CoderForge-Preview: SOTA open dataset for training efficient coding agents
Blog post from Together AI
CoderForge-Preview is the largest open dataset of coding agent trajectories available, comprising 258,000 test-verified trajectories from 51,000 tasks across 1,655 repositories, designed to address the shortage of high-quality open training data that limits the advancement of open-weight coding models. The dataset was used to train models with 32 billion and 4 billion parameters, achieving significant performance improvements, particularly with Qwen-3 32B, which ranked highest among open-data models in the ≤32B parameter range on SWE-Bench Verified. The dataset generation involved using Qwen3-Coder-480B and filtering through rejection sampling, resulting in 155,000 successful trajectories out of 258,000 generated.

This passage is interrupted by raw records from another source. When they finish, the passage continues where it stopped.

Computed values

Q: What does r²SCAN give for tetragonal Sr2Pt3CuZn4 (P-4m2, no. 115)?
A: The ε2^inter(0.5 eV) is 65, the ε2^inter(0.75 eV) is 41, the ε2^inter(1 eV) is 41, the ε2^inter(1.25 eV) is 33, the ε2^inter(1.5 eV) is 23 and the ε2^inter(2 eV) is 16.

Q: What does r²SCAN give for hexagonal Sr2Au7Zn12 (P-6, no. 174)?
A: The PDOS(EF) of strontium 4d orbitals per eV per atom of Sr is 0.48, the PDOS(EF) of gold 5d orbitals per eV per atom of Au is 0.053 and the PDOS(EF) of zinc 3d orbitals per eV per atom of Zn is 0.006.

Q: What does r²SCAN give for triclinic NaTlS2O7 (P-1, no. 2)?
A: The electron mass 19° off the [1−10] direction is 0.70 mₑ, the electron mass 19° off the [101] direction is 0.82 mₑ and the electron mass 15° off the [110] direction is 0.99 mₑ.

Q: What does r²SCAN+rVV10 give for orthorhombic NaYPaS4 (Imma, no. 74)?
A: The effective mass of electrons is 1.30 mₑ.

Task: estimate the r²SCAN+rVV10 result for tetragonal RaLa2MnS5 (I4/mcm, no. 140).
Answer: dNN(Mn–S) 2.34 Å, dNN(La–S) 2.82 Å and dNN(Ra–S) 3.45 Å

Q: What does r²SCAN give for ZrTa3V8 (P3m1)?
A: The optical absorption per unit volume of a small spherical particle in water between 400 and 700 nm is 9.5 μm²/μm³ and the optical absorption per unit volume of a small spherical particle in water between 700 and 1350 nm is 3.3 μm²/μm³.

Q: What does r²SCAN give for monoclinic La2Rh2Al3 (C2/m, no. 12)?
A: The number of 5d electrons per lanthanum atom in filled states is 2.2, the EF-referenced center of mass of the occupied La 5d partial DOS is -2.26 eV, the number of 4f electrons per lanthanum atom in filled states is 0.2, the EF-referenced center of mass of the occupied La 4f partial DOS is -1.72 eV, the number of 4d electrons per rhodium atom in filled states is 8.4 and the EF-referenced center of mass of the occupied Rh 4d partial DOS is -2.75 eV.

Q: What does r²SCAN give for monoclinic FeIr (Cm, no. 8)?
A: The dNN(Fe–Ir) is 2.55 Å.

Task: estimate the r²SCAN+rVV10 result for tetragonal Ca2Sc2Bi2As (I4/mmm, no. 139).
Answer: λ_dip (reflectance) 400 nm and reflectivity at the dip 42 %

Q: What does r²SCAN give for monoclinic HoTm2YN4 (P2/m, no. 10)?
A: The ΔHf is -2.06 eV per atom.

Task: estimate the r²SCAN+rVV10 result for orthorhombic CaInBr3 (Cmcm, no. 63).
Answer: c-axis hole effective mass 1.2 mₑ, hole eff. mass (b direction) 2.0 mₑ and hole effective mass along a 2.1 mₑ

Task: estimate the r²SCAN result for hexagonal BaPd6Ga4 (P-6m2, no. 187).
Answer: elastic constant C11 172 GPa, elastic constant C12 94.5 GPa, elastic constant C13 97.0 GPa, elastic constant C33 164 GPa and elastic constant C44 41.7 GPa

Task: estimate the r²SCAN result for orthorhombic Ba3Zn2Ga3 (Cmcm, no. 63).
Answer: atomic volume 28.7 Å³ per atom

Task: estimate the r²SCAN shifted to the HSE06 gap result for orthorhombic Li3AgH4 (Pmn2_1, no. 31).
Answer: direct absorption onset at α = 1 μm⁻¹ 3.78 eV, computed onset energy in excess of the band gap Eg 0.22 eV, direct absorption onset at α = 10 μm⁻¹ 4.38 eV, direct optical absorption coefficient α at λ = 589 nm 0.00 per μm and ideal PCE at 0.5 μm absorber thickness (direct transitions only) 0.3 %

Q: What does r²SCAN give for CuAu4Al3 (I4/mmm)?
A: The optical absorption per unit volume of a small spherical particle in water between 400 and 700 nm is 12 μm²/μm³ and the optical absorption per unit volume of a small spherical particle in water between 700 and 1350 nm is 3.1 μm²/μm³.

Q: What does r²SCAN give for La3TaPd12 (P4/mmm)?
A: The minimum Pd–Pd interatomic distance is 2.74 Å, the dNN(Ta–Pd) is 2.74 Å and the dNN(La–Pd) is 2.92 Å.

Task: estimate the r²SCAN result for Y5Rh2Pt2 (Cmce).
Answer: spectral extent of optical hyperbolicity 0.00 eV and mean interband ε″ (800–2500 nm) 42

Task: estimate the r²SCAN+U result for trigonal Rb3Ce(PO4)2 (P-3m1, no. 164).
Answer: μ_Ce 0.94 μB

Task: estimate the r²SCAN result for orthorhombic Sc2AgIn5 (Pbam, no. 55).
Answer: plasma frequency ωp 4.19 eV, root-mean-square Fermi velocity 6.36 ×10⁵ m/s, ρ0λ product 19.4 ×10⁻¹⁶ Ω m², smallest intraband plasma frequency 4.11 eV, largest principal plasma frequency 4.31 eV and product of bulk resistivity and mean free path (ρ0λ) along the optimal axis 18.1 ×10⁻¹⁶ Ω m²

Task: estimate the r²SCAN+rVV10 result for monoclinic Ag5Sc2Cl12 (C2/m, no. 12).
Answer: average Ag Bader charge 0.68 e, average Sc Bader charge 2.01 e and average Cl Bader charge -0.62 e

Q: What does r²SCAN give for cubic ZnSnF6 (zinc hexafluorostannate) (Fm-3m, no. 225)?
A: The elastic constant C11 is 195 GPa, the elastic constant C12 is 40.2 GPa and the elastic constant C44 is 19.0 GPa.

Task: estimate the r²SCAN+rVV10 result for triclinic C18H8B2N4S4 (P-1, no. 2).
Answer: ΔHf 0.14 eV per atom

Task: estimate the r²SCAN result for CrB-type strontium monogermanide (Cmcm, no. 63).
Answer: ΔHf -0.72 eV per atom

Task: estimate the r²SCAN result for trigonal MgCrTeO6 (P-31c, no. 163).
Answer: average Mg Bader charge 1.75 e, average Cr Bader charge 2.09 e, average Te Bader charge 3.42 e and average O Bader charge -1.21 e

The data is drawn from sources like R2E-Gym, SWE-Smith, and SWE-Rebench, and is set within a standardized action/observation interface using the OpenHands scaffold. The work emphasizes training only on successful trajectories to enhance task resolution efficiency, and the dataset underwent a thorough license audit to ensure responsible use by retaining only trajectories under permissive open-source licenses. Despite its success, the dataset has limitations such as adaptability to different scaffolds, a focus on bug-fixing tasks, and lack of user interaction modeling, but it aims to drive further advancements in open-source AI development by providing a foundation for exploring agentic reinforcement learning and larger model scales.